With this Psychic Handshake label debut, they open with "Exploding Youth," squealing feedback and a singer tunefully yelling over the distortion as the song breaks into simple guitar, bass, and drum lines. The opening seconds of Babysitter’s full-length self-titled album brought on a wave of early-2000s garage-rock nostalgia. While no shocker, this track clunks along with a slightly sloppy verse-chorus structure and an easily digestible guitar solo, standard forms for contemporary alternative rock. The second song, “Hard Times,” however, leads into a much more angular form --the bass guitar is often hacking the key in two, with disjoint lines that somehow fit in between the jangly guitar lick. A few tracks later feature a free jazz inspired jam, aligning with the aptly named, “Neighbours Make the Worst Music.” The art punk aesthetic grows stronger as the album progresses further into other experimental and conventional territories both. Vocally, fans of Fucked Up might take pleasure in alternating Babysitter’s tuneful roughness and collaborating JLK (of Moss Lime) sweetness. Fitting in with post-punk criteria, allusions to The Fall, The Ex, or Television should be blatantly obvious at various places throughout the album and interspersed touches of off-tune and squealing saxophone give way to other comparisons of John Zorn and the like from Frank Zappa or Mike Patton circles.

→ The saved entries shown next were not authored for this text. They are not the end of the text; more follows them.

La2YCo (Pnma) | DFT (r2SCAN) | median-to-maximum ratio of the plasma frequencies along the three principal axes: 0.92 | solar absorptance α_s (flat surface): 37 % | visible light transmittance of a film 200 nm thick: 0.00 % | negative of the ratio of the real to the imaginary part of the permittivity at 555 nm: 0.37 | 555 nm reflectivity: 62 % | ΔR between polarizations at 555 nm: 4 points
La2Rh2Sn (C2/c) | DFT (r2SCAN) | median-to-maximum ratio of the plasma frequencies along the three principal axes: 0.85 | solar absorptance α_s (flat surface): 46 % | visible light transmittance of a film 10 nm thick: 24 % | negative of the ratio of the real to the imaginary part of the permittivity at 800 nm: 0.00 | 800 nm reflectivity: 55 % | ΔR between polarizations at 800 nm: 9 points
palladium telluride (Pd20Te7) (R-3, rhombohedral) | DFT (r2SCAN) | median-to-maximum ratio of the plasma frequencies along the three principal axes: 0.82 | solar absorptance α_s (flat surface): 43 % | visible light transmittance of a film 10 nm thick: 28 % | negative of the ratio of the real to the imaginary part of the permittivity at 800 nm: 0.154 | 800 nm reflectivity: 59 % | ΔR between polarizations at 800 nm: 2 points
Hf5C4N (Immm, orthorhombic) | DFT (r2SCAN) | median-to-maximum ratio of the plasma frequencies along the three principal axes: 0.91 | solar absorptance α_s (flat surface): 56 % | visible light transmittance of a film 200 nm thick: 0.00 % | negative of the ratio of the real to the imaginary part of the permittivity at 555 nm: 0.00 | 555 nm reflectivity: 37 % | ΔR between polarizations at 555 nm: 4 points
titanium telluride (Ti3Te2) (I4/mmm, tetragonal) | r2SCAN+rVV10 | median-to-maximum ratio of the plasma frequencies along the three principal axes: 0.99 | solar absorptance α_s (flat surface): 54 % | visible light transmittance of a film 10 nm thick: 31 % | negative of the ratio of the real to the imaginary part of the permittivity at 633 nm: 0.00 | 633 nm reflectivity: 48 % | ΔR between polarizations at 633 nm: 14 points
Ta-W compound TaW7 (P4/mmm, tetragonal) | r2SCAN+rVV10 | median-to-maximum ratio of the plasma frequencies along the three principal axes: 1 | solar absorptance α_s (flat surface): 38 % | visible light transmittance of a film 10 nm thick: 19 % | negative of the ratio of the real to the imaginary part of the permittivity at 1064 nm: 0.22 | 1064 nm reflectivity: 65 % | ΔR between polarizations at 1064 nm: 3 points
Sc2GeN (P63/mmc, hexagonal) | DFT (r2SCAN) | median-to-maximum ratio of the plasma frequencies along the three principal axes: 1 | solar absorptance α_s (flat surface): 45 % | visible light transmittance of a film 10 nm thick: 34 % | negative of the ratio of the real to the imaginary part of the permittivity at 633 nm: 0.15 | 633 nm reflectivity: 53 % | ΔR between polarizations at 633 nm: 31 points
Y-Cu-Ga compound Y3Cu2Ga7 (Cmmm, orthorhombic) | DFT (r2SCAN) | median-to-maximum ratio of the plasma frequencies along the three principal axes: 0.93 | solar absorptance α_s (flat surface): 38 % | visible light transmittance of a film 10 nm thick: 25 % | negative of the ratio of the real to the imaginary part of the permittivity at 633 nm: 0.22 | 633 nm reflectivity: 58 % | ΔR between polarizations at 633 nm: 7 points
scandium gallium telluride (Sc4GaTe3) (P2/c, monoclinic) | r2SCAN+rVV10 | median-to-maximum ratio of the plasma frequencies along the three principal axes: 0.96 | solar absorptance α_s (flat surface): 58 % | visible light transmittance of a film 10 nm thick: 42 % | negative of the ratio of the real to the imaginary part of the permittivity at 633 nm: 0.00 | 633 nm reflectivity: 39 % | ΔR between polarizations at 633 nm: 5 points
TiNiP2 (P63/mmc) | DFT (r2SCAN) | median-to-maximum ratio of the plasma frequencies along the three principal axes: 0.84 | solar absorptance α_s (flat surface): 45 % | visible light transmittance of a film 200 nm thick: 0.00 % | negative of the ratio of the real to the imaginary part of the permittivity at 555 nm: 0.00 | 555 nm reflectivity: 44 % | ΔR between polarizations at 555 nm: 8 points
titanium chromium arsenide (TiCrAs) (P-62m, hexagonal) | DFT (r2SCAN) | median-to-maximum ratio of the plasma frequencies along the three principal axes: 0.63 | solar absorptance α_s (flat surface): 46 % | visible light transmittance of a film 200 nm thick: 0.00 % | negative of the ratio of the real to the imaginary part of the permittivity at 555 nm: 0.00 | 555 nm reflectivity: 54 % | ΔR between polarizations at 555 nm: 5 points
Ba3Al5 (P63/mmc) | DFT (r2SCAN) | median-to-maximum ratio of the plasma frequencies along the three principal axes: 0.85 | solar absorptance α_s (flat surface): 46 % | visible light transmittance of a film 10 nm thick: 25 % | negative of the ratio of the real to the imaginary part of the permittivity at 800 nm: 0.00 | 800 nm reflectivity: 52 % | ΔR between polarizations at 800 nm: 1 points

Sometimes it’s quite difficult to tell if the musicians in Babysitter are correctly playing wrong by accident or masterfully playing incorrectly on purpose. Despite that, the results provide a noteworthy album’s worth of intense psychedelic freakout jam sessions that sound magnificent with or without the adjective of ‘cool’ preceding their name. Forget the sitter though, this album will most certainly rock out in the context of any of the following: lo-fi garage rock, psychedelic krautrock, alternative punk styles, Dad’s first band with the kids.